Monday, June 7, 2010

Developing new account types, Part 3: Updating folders (part 3)

This series of blog posts discusses the creation of a new account type implemented in JavaScript. Over the course of these blogs, I use the development of my Web Forums extension to explain the necessary actions in creating new account types. I hope to add a new post once every two weeks (I cannot guarantee it, though).

This blog post is a continuation of my previous two posts, which is being broken up into multiple segments to lower the amount of text one has to read in a single sitting. The current step is to actually implement the folder update.

Only new messages

Now that we know how to add messages to the database, we need to figure out how to find the downloaded messages.
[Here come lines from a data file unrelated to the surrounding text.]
Relaxed structures: Mg3Zn3S5Se

The amount of P in Mg3Zn3S5Se was varied, by putting it in place of one S atom (site 4 of 5) in cells of 48 and 12 atoms. In each cell the atoms and the lattice relaxed.

Mg3Zn3S5Se (P3m1), relaxed in PBE (VASP):
{"group": "P3m1", "cell": {"a": 3.972, "c": 19.472}, "sites": [["Mg", "1a", 0, 0, 0.168], ["Mg", "1b", "1/3", "2/3", 0.9976], ["Mg", "1c", "2/3", "1/3", 0.3385], ["S", "1a", 0, 0, 0.0415], ["S", "1b", "1/3", "2/3", 0.3808], ["S", "1b", "1/3", "2/3", 0.8707], ["S", "1c", "2/3", "1/3", 0.2118], ["S", "1c", "2/3", "1/3", 0.5396], ["Se", "1a", 0, 0, 0.7058], ["Zn", "1a", 0, 0, 0.8332], ["Zn", "1b", "1/3", "2/3", 0.5019], ["Zn", "1c", "2/3", "1/3", 0.6606]]}

Mg3Zn3S5Se (P3m1), relaxed in WC (GPAW):
{"group": "P3m1", "cell": {"a": 3.919, "c": 19.268}, "sites": [["Mg", "1a", 0, 0, 0.1677], ["Mg", "1b", "1/3", "2/3", 0.9957], ["Mg", "1c", "2/3", "1/3", 0.3397], ["S", "1a", 0, 0, 0.0407], ["S", "1b", "1/3", "2/3", 0.3833], ["S", "1b", "1/3", "2/3", 0.8683], ["S", "1c", "2/3", "1/3", 0.2127], ["S", "1c", "2/3", "1/3", 0.5405], ["Se", "1a", 0, 0, 0.7052], ["Zn", "1a", 0, 0, 0.8317], ["Zn", "1b", "1/3", "2/3", 0.5038], ["Zn", "1c", "2/3", "1/3", 0.6608]]}

Mg3Zn3S5Se (P3m1), relaxed in rSCAN (VASP):
{"group": "P3m1", "cell": {"a": 3.93, "c": 19.291}, "sites": [["Mg", "1a", 0, 0, 0.1681], ["Mg", "1b", "1/3", "2/3", 0.9971], ["Mg", "1c", "2/3", "1/3", 0.3389], ["S", "1a", 0, 0, 0.0414], ["S", "1b", "1/3", "2/3", 0.3816], ["S", "1b", "1/3", "2/3", 0.87], ["S", "1c", "2/3", "1/3", 0.2122], ["S", "1c", "2/3", "1/3", 0.5399], ["Se", "1a", 0, 0, 0.7054], ["Zn", "1a", 0, 0, 0.8324], ["Zn", "1b", "1/3", "2/3", 0.5025], ["Zn", "1c", "2/3", "1/3", 0.6605]]}

P substituting for S (site 4 of 5) in Mg3Zn3S5Se (P3m1), 5% P, spin-polarized, relaxed in PBE (VASP):
{"group": "P3m1", "cell": {"a": 7.937, "c": 19.579}, "sites": [["Mg", "1a", 0, 0, 0.9977], ["Mg", "1b", "1/3", "2/3", 0.1647], ["Mg", "1c", "2/3", "1/3", 0.3393], ["Mg", "3d", 0.169, 0.338, 0.3353], ["Mg", "3d", 0.3344, 0.1672, 0.1675], ["Mg", "3d", 0.5006, 0.0011, 0.9972], ["P", "1a", 0, 0, 0.3833], ["S", "1a", 0, 0, 0.8711], ["S", "1b", "1/3", "2/3", 0.0393], ["S", "1c", "2/3", "1/3", 0.2127], ["S", "1c", "2/3", "1/3", 0.5398], ["S", "3d", 0.0006, 0.5003, 0.3818], ["S", "3d", 0.1675, 0.335, 0.5418], ["S", "3d", 0.1678, 0.3356, 0.2095], ["S", "3d", 0.3336, 0.1668, 0.0414], ["S", "3d", 0.5003, 0.0006, 0.871], ["Se", "1b", "1/3", "2/3", 0.7078], ["Se", "3d", 0.3337, 0.1669, 0.7066], ["Zn", "1a", 0, 0, 0.5008], ["Zn", "1b", "1/3", "2/3", 0.8344], ["Zn", "1c", "2/3", "1/3", 0.66], ["Zn", "3d", 0.0022, 0.5011, 0.5029], ["Zn", "3d", 0.1672, 0.3344, 0.6612], ["Zn", "3d", 0.3333, 0.1667, 0.8334]]}

P substituting for S (site 4 of 5) in Mg3Zn3S5Se (P3m1), 20% P, spin-polarized, relaxed in PBE (VASP):
12
Lattice="1.969 3.4104 0 1.969 -3.4104 0 0 0 -19.9928" pbc="T T T"
Mg 0 0 -19.89
S 0 0 -17.425
Zn 1.969 1.137 -16.667
Se 1.969 1.137 -14.194
Zn 1.969 -1.137 -13.259
S 1.969 -1.137 -10.933
Zn 0 0 -10.114
P 0 0 -7.761
Mg 1.969 -1.137 -6.574
S 1.969 -1.137 -4.118
Mg 1.969 1.137 -3.238
S 1.969 1.137 -0.781

P substituting for S (site 4 of 5) in Mg3Zn3S5Se (P3m1), 20% P, spin-polarized, relaxed in WC (GPAW):
12
Lattice="1.9396 3.3595 0 1.9396 -3.3595 0 0 0 -19.8215" pbc="T T T"
Mg 0 0 -19.673
S 0 0 -17.227
Zn 1.94 1.12 -16.489
Se 1.94 1.12 -14.061
Zn 1.94 -1.12 -13.156
S 1.94 -1.12 -10.863
Zn 0 0 -10.076
P 0 0 -7.753
Mg 1.94 -1.12 -6.535
S 1.94 -1.12 -4.098
Mg 1.94 1.12 -3.194
S 1.94 1.12 -0.757
Relaxed crystal structures

Ca2Sn (Pnma), relaxed in HSE06:
{"group": "Pnma", "cell": {"a": 7.98, "b": 5.063, "c": 9.58}, "sites": [["Ca", "4c", 0.0226, 0.25, 0.1828], ["Ca", "4c", 0.156, 0.25, 0.5698], ["Sn", "4c", 0.251, 0.25, 0.8898]]}

Ra2Ge (Pnma), relaxed in HSE06:
{"group": "Pnma", "cell": {"a": 8.813, "b": 5.609, "c": 10.506}, "sites": [["Ra", "4c", 0.0195, 0.25, 0.1679], ["Ra", "4c", 0.1434, 0.25, 0.5816], ["Ge", "4c", 0.249, 0.25, 0.8985]]}

Ra2Si (Pnma), relaxed in HSE06:
{"group": "Pnma", "cell": {"a": 8.746, "b": 5.566, "c": 10.436}, "sites": [["Ra", "4c", 0.019, 0.25, 0.1674], ["Ra", "4c", 0.1431, 0.25, 0.5817], ["Si", "4c", 0.2486, 0.25, 0.8989]]}

Ra2Sn (Pnma), relaxed in HSE06:
{"group": "Pnma", "cell": {"a": 9.15, "b": 5.804, "c": 10.996}, "sites": [["Ra", "4c", 0.0216, 0.25, 0.1732], ["Ra", "4c", 0.1482, 0.25, 0.5768], ["Sn", "4c", 0.2484, 0.25, 0.8939]]}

It should go without saying that checking to see if you actually need to update the folder should be the first thing you probably want to do in this function. In my extension, I need to download the front page of the specific board and check the topic list to see if it matches what is stored in the database.

For now, at least, I can rely on the forum telling me about the number of replies in a thread (one less than the number of total messages), as this is shown in the thread index of a forum. What I do is grab the reply count that I've seen and subtract that from the number that is listed to get the number of new messages I need to download. Then I need only to look at the last few messages to add them to the database.

At this point, I have two main issues to worry about. First, I am working with paginated return results. That means I actually need to load multiple documents. Second, I am not getting a list of messages, but a list of threads; therefore, I need a database that is associated with threads [8].

The database I use is a simple JSON object that exists for each folder, and so far only has a mapping of threads to the reply count that I've seen; I may give it more in later iterations of this extension.

Pagination is where the trickery in implementation comes in. First, I need to look at the thread index for new messages; if I have seen all of the messages in the last thread, I can stop looking at new pages. Otherwise, I have to grab the next page and continue recursing. Note that it is possible to hit a thread that I've fully seen and still have threads I've not seen: sticky messages can be infrequently updated yet still make it first on my list of messages.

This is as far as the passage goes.